Your friend decides to make a beeline for the raft and runs down the beach. You know that you can run faster than you can swim, so you head toward the water at an angle so that you run for longer than you will swim.
Sure enough, your strategy pays off, and you get to the raft first. Your friend took the shortest path in terms of distance, but you took into account the difference in speed in each medium, and took the shortest path in terms of time. That means you took the path of least time.
Light does exactly that when moving between mediums. It takes the path that will take the shortest amount of time, when you account for the difference in speed between the mediums.
For example, imagine you are looking out the window. You have air, glass, and then air again. Glass is denser than air, so the light from outside passes from a fast medium, through a slow medium and into a fast medium again. The light will take the path from outside to your eye that spends the least time
You can also see that the rule from earlier still applies: when the light enters the glass the ray is bent towards the normal. When it leaves the glass, it is bent away from the normal, and regains the same angle as before it entered the glass.

## Consider the following

Say you’re at the aquarium, and there’s a tank that’s totally full of water, so there’s glass over the top and sides. If you stand back a little, you can see the same stingray through the top of the tank and the wall of the tank.
Because you see the light coming through the glass at two different points, you see two images of the same stingray.

## Want to join the conversation?

• i understood that light takes a short path (refracts) as it goes from rarer to denser due to more density (more obstruction from particles of medium). but who is giving it energy to move with the same speed after second refraction(from denser to rarer).
• Nothing gives it energy as well as nothing is taking energy from it. Light is massless, it travels at the speed of light. The speed of light however changes depending on how dense something is due to the light bouncing off of the molecules in the medium more often in a more dense medium.

Thus we shouldn't really think of the light as going "slower" in denser medium but instead as taking a longer path to get through it so it takes longer. The apparent speed over a distance (average speed) is slower but its actual speed has not changed and never does.
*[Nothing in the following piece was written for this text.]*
[-1.196, 0.59, -14.162], [-6.959, 3.785, -14.11], [-6.977, 0.513, -14.082], [-4.119, 3.565, -14.106], [-4.104, 0.735, -14.076], [-8.425, 2.167, -12.792], [-2.687, 5.201, -12.758], [-8.5, 5.222, -12.447], [-5.404, 5.213, -12.468], [-2.481, 2.151, -12.242], [-5.743, 2.125, -12.174], [-8.637, 4.542, -9.84], [-4.422, 4.826, -9.804], [-2.278, 3.19, -9.72], [-6.384, 3.082, -9.621], [-0.029, 6.087, -7.651], [-2.176, 1.552, -7.616], [-6.532, 1.488, -7.547], [-4.343, 0.044, -7.543], [-4.336, 4.599, -5.42], [0.0, 4.599, -5.42], [-2.168, 3.066, -5.42], [-6.504, 3.066, -5.42], [-2.168, 1.533, -3.252], [-6.504, 1.533, -3.252], [0.0, 0.0, -3.252], [-4.336, 0.0, -3.252], [0.0, 4.599, -1.084], [-4.336, 4.599, -1.084], [-6.504, 3.066, -1.084], [-2.168, 3.066, -1.084], [-6.504, 1.533, 1.084], [-2.168, 1.533, 1.084], [-4.336, 0.0, 1.084], [0.0, 0.0, 1.084], [-4.336, 4.599, 3.252], [0.0, 4.599, 3.252], [-2.168, 3.066, 3.252], [-6.504, 3.066, 3.252], [-2.168, 1.533, 5.42], [-6.504, 1.533, 5.42], [0.0, 0.0, 5.42], [-4.336, 0.0, 5.42], [-6.502, 3.075, 7.563], [-4.328, 4.552, 7.554], [-2.139, 3.059, 7.628], [-8.646, 4.628, 7.64], [-4.513, -0.048, 9.67], [-8.518, 0.098, 9.791], [-2.215, 1.374, 9.73], [-6.404, 1.762, 9.853], [-5.145, 5.171, 12.217], [-8.453, 5.215, 12.315], [-2.438, 2.096, 12.552], [-5.583, 2.066, 12.6], [-8.168, 2.032, 12.923], [-2.495, 5.189, 12.961], [-6.82, 3.792, 14.08], [-6.784, 0.386, 14.229], [-4.012, 3.575, 14.196], [-4.001, 0.638, 14.271], [-0.99, 3.625, 14.273], [-1.03, 0.581, 14.391], [-5.412, 2.118, 15.582], [-8.263, 2.114, 15.682], [-2.508, 5.196, 15.692], [-2.504, 2.131, 15.714], [-8.277, 5.181, 15.702], [-5.38, 5.184, 15.642], [-6.842, 3.67, 17.091], [-6.837, 0.595, 17.1], [-3.953, 3.661, 17.097], [-3.958, 0.635, 17.121], [-1.054, 3.668, 17.169], [-1.056, 0.618, 17.182], [-2.449, 5.223, 18.698], [-8.253, 5.21, 18.731], [-5.346, 5.215, 18.672], [-2.461, 2.151, 18.74], [-8.228, 2.142, 18.697], [-5.362, 2.146, 18.658], [-3.845, 3.694, 20.162], [-0.942, 3.69, 20.209], [-6.727, 3.655, 20.178], [-3.847, 0.599, 20.158], [-0.945, 0.596, 20.199], [-6.733, 0.62, 20.167], [-5.269, 2.132, 21.661], [-2.367, 2.135, 21.641], [-8.162, 2.126, 21.706], [-5.266, 5.2, 21.612], [-2.381, 5.203, 21.688], [-8.158, 5.198, 21.684]]}}, {"contact_face": "(110)", "contact_strains_percent": [2.8, 2.8], "area_angstrom2": 53.2, "formula": "Ga24Sb22V51", "electron_barrier_eV": 0.12, "hole_barrier_eV": 0.41, "interface_energy_J_per_m2": 0.75, "depth_of_the_deepest_atom_whose_bonding_differs_from_the_bulks_angstrom": 4.4, "k_mesh": [4, 4, 1], "largest_force_eV_per_angstrom": 0.088, "relaxation_settled": true, "thickest_mixed_layer_angstrom": 0.4, "contact_atoms": 51, "contact_atoms_over_3.6_angstrom_from_the_semiconductors": 27, "structure_from_the_learned_potential": {"lattice_angstrom": [[4.336, 6.132, 0.0], [-4.336, 6.132, 0.0], [0.038, 4.363, 36.812]], "species": ["V", "V", "V", "V", "V", "V", "V", "V", "Sb", "Sb", "V", "V", "V", "V", "V", "Ga", "Ga", "Ga", "Ga", "Sb", "Sb", "Sb", "Sb", "Ga", "Ga", "Sb", "Sb", "Ga", "Ga", "Sb", "Sb", "Ga", "Ga", "Sb", "Sb", "Ga", "Ga", "Sb", "Sb", "Ga", "Ga", "Sb", "Sb", "Ga", "Ga", "Sb", "Sb", "Ga", "Ga", "Ga", "Ga", "Sb", "Sb", "Sb", "Sb", "Ga", "Ga", "V", "V", "V", "Ga", "V", "V", "V", "Ga", "V", "V", "V", "V", "V", "V", "V", "V", "V", "V", "V", "V", "V", "V", "V", "V", "V", "V", "V", "V", "V", "V", "V", "V", "V", "V", "V", "V", "V", "V", "V", "V"], "cartesian_positions_angstrom": [[2.16, 6.349, -14.639], [-2.13, 6.348, -14.636], [2.183, 3.107, -14.549], [-2.155, 3.108, -14.549], [0.016, 10.862, -14.451], [0.014, 4.693, -14.464], [0.016, 7.811, -14.468], [0.016, 1.701, -14.347], [2.236, 4.808, -12.519], [-2.205, 4.81, -12.516], [0.017, 6.198, -12.428], [-2.017, 7.808, -12.384], [2.051, 7.807, -12.382], [0.017, 9.247, -12.25], [0.016, 3.127, -12.158], [0.019, 0.666, -11.61], [0.011, 7.523, -10.412], [-2.217, 9.008, -10.043], [2.236, 9.015, -10.045], [0.011, 4.701, -9.78], [0.004, 10.829, 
"mean_absolute_difference_in_changes_between_members_as_percent_of_their_mean_size": 13.6}}}, {"quantity": "the top's height over the separated reactants, with the site neutral, any molecule in the gas and any carrier at the band edge of Si₀.₅Ge₀.₅, in eV", "methods_and_checks": ["Plane-wave PAW DFT, with waves that fade out about a cutoff of 510 eV and end at 561, the one k-point (¼, ¼, ¼) and 0.01 eV of Gaussian smearing. A learned potential proposed each route, and r²SCAN and HSE06 each relaxed its ends and its elastic band. The other hybrids are single points on HSE06's path, and the other functionals on r²SCAN's. Each member has its own lowest route, so the partner atoms can differ, as well as what the series changes. A route has a start and an end. Each is this route's own local minimum, with the reactants or the products side by side, and their lowest form can lie well under it. A site alone was relaxed once from the clean stack's structure, with no search for lower forms. A separate search found a neutral form over 0.1 eV lower in HSE06 for 36 of 135 vacancies and 2 of 177 dangling bonds, by 0.55 eV on average (43% of the top's height over the separated parts) and up to 1.8. Against 10 measured activation energies of H₂'s reaction with dangling bonds and of the H's loss, with zero-point terms, HSE06 was 0.35 eV off on average (16% of their size). That missed our marks, but beat predicting no change between like cases. The others' mean misses were: HISS 0.36 eV (17%), r²SCAN 0.39 eV (18%). At the Si and Ge of a channel, its barriers counted from H₂ in the gas were on average 0.33 eV too low (21%), and its energies to free an H atom 0.48 eV too high (18%). Those are all in Si, SiGe, SiC or SiO₂, and no other material's, passivant's or step's energy was checked."], "members": [{"member": "HF", "note": "In HSE06 and r²SCAN the H that is given off ends bonded to Ge84, and not as a free atom. In HSE06 the program warned that an end may lie above its minimum, which would make the barrier from it too low.", "HSE06": 1.01, "HISS": 1.17, "LC-ωPBE": 1.45, "r²SCAN": 0.79, "r²SCAN+rVV10": 0.62, "RPBE": 1.14}, {"member": "H₂", "note": "In HSE06 and r²SCAN the H that is given off ends bonded to Ge84, and not as a free atom.", "HSE06": 1.04, "HISS": 1.16, "LC-ωPBE": 1.33, "r²SCAN": 0.93, "r²SCAN+rVV10": 0.83, "RPBE": 1.18}, {"member": "H₂O", "note": "In HSE06 the molecule starts bonded to Hf140, 1.46 eV under the separated parts, so the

Thus no speed is ever lost and no energy is lost, neither is it given to the light. It's always the same.
• can you explain please why any pencil appears to bend in water
• Because the light can't travel as quickly in the water as it does in the air, the light bends around the pencil, causing it to look bent in the water. Basically, the light refraction gives the pencil a slight magnifying effect, which makes the angle appear bigger than it actually is, causing the pencil to look crooked.
• I don't understand the last stingray bit... Somebody please explain...
Thanks...
xD
• what if the refracted ray bends over 90 degrees?
• That wouldn't be refraction then. It would be reflection.
• Okay, but I really didn't understand the stingray example at the end of the article. How we will be able to see two stingrays from the same position. Shouldn't we be able to see only one?
• why light bends
• Because its speed changes when it enters a new medium
• How dose light know how to bend through the shortest path in the slow median?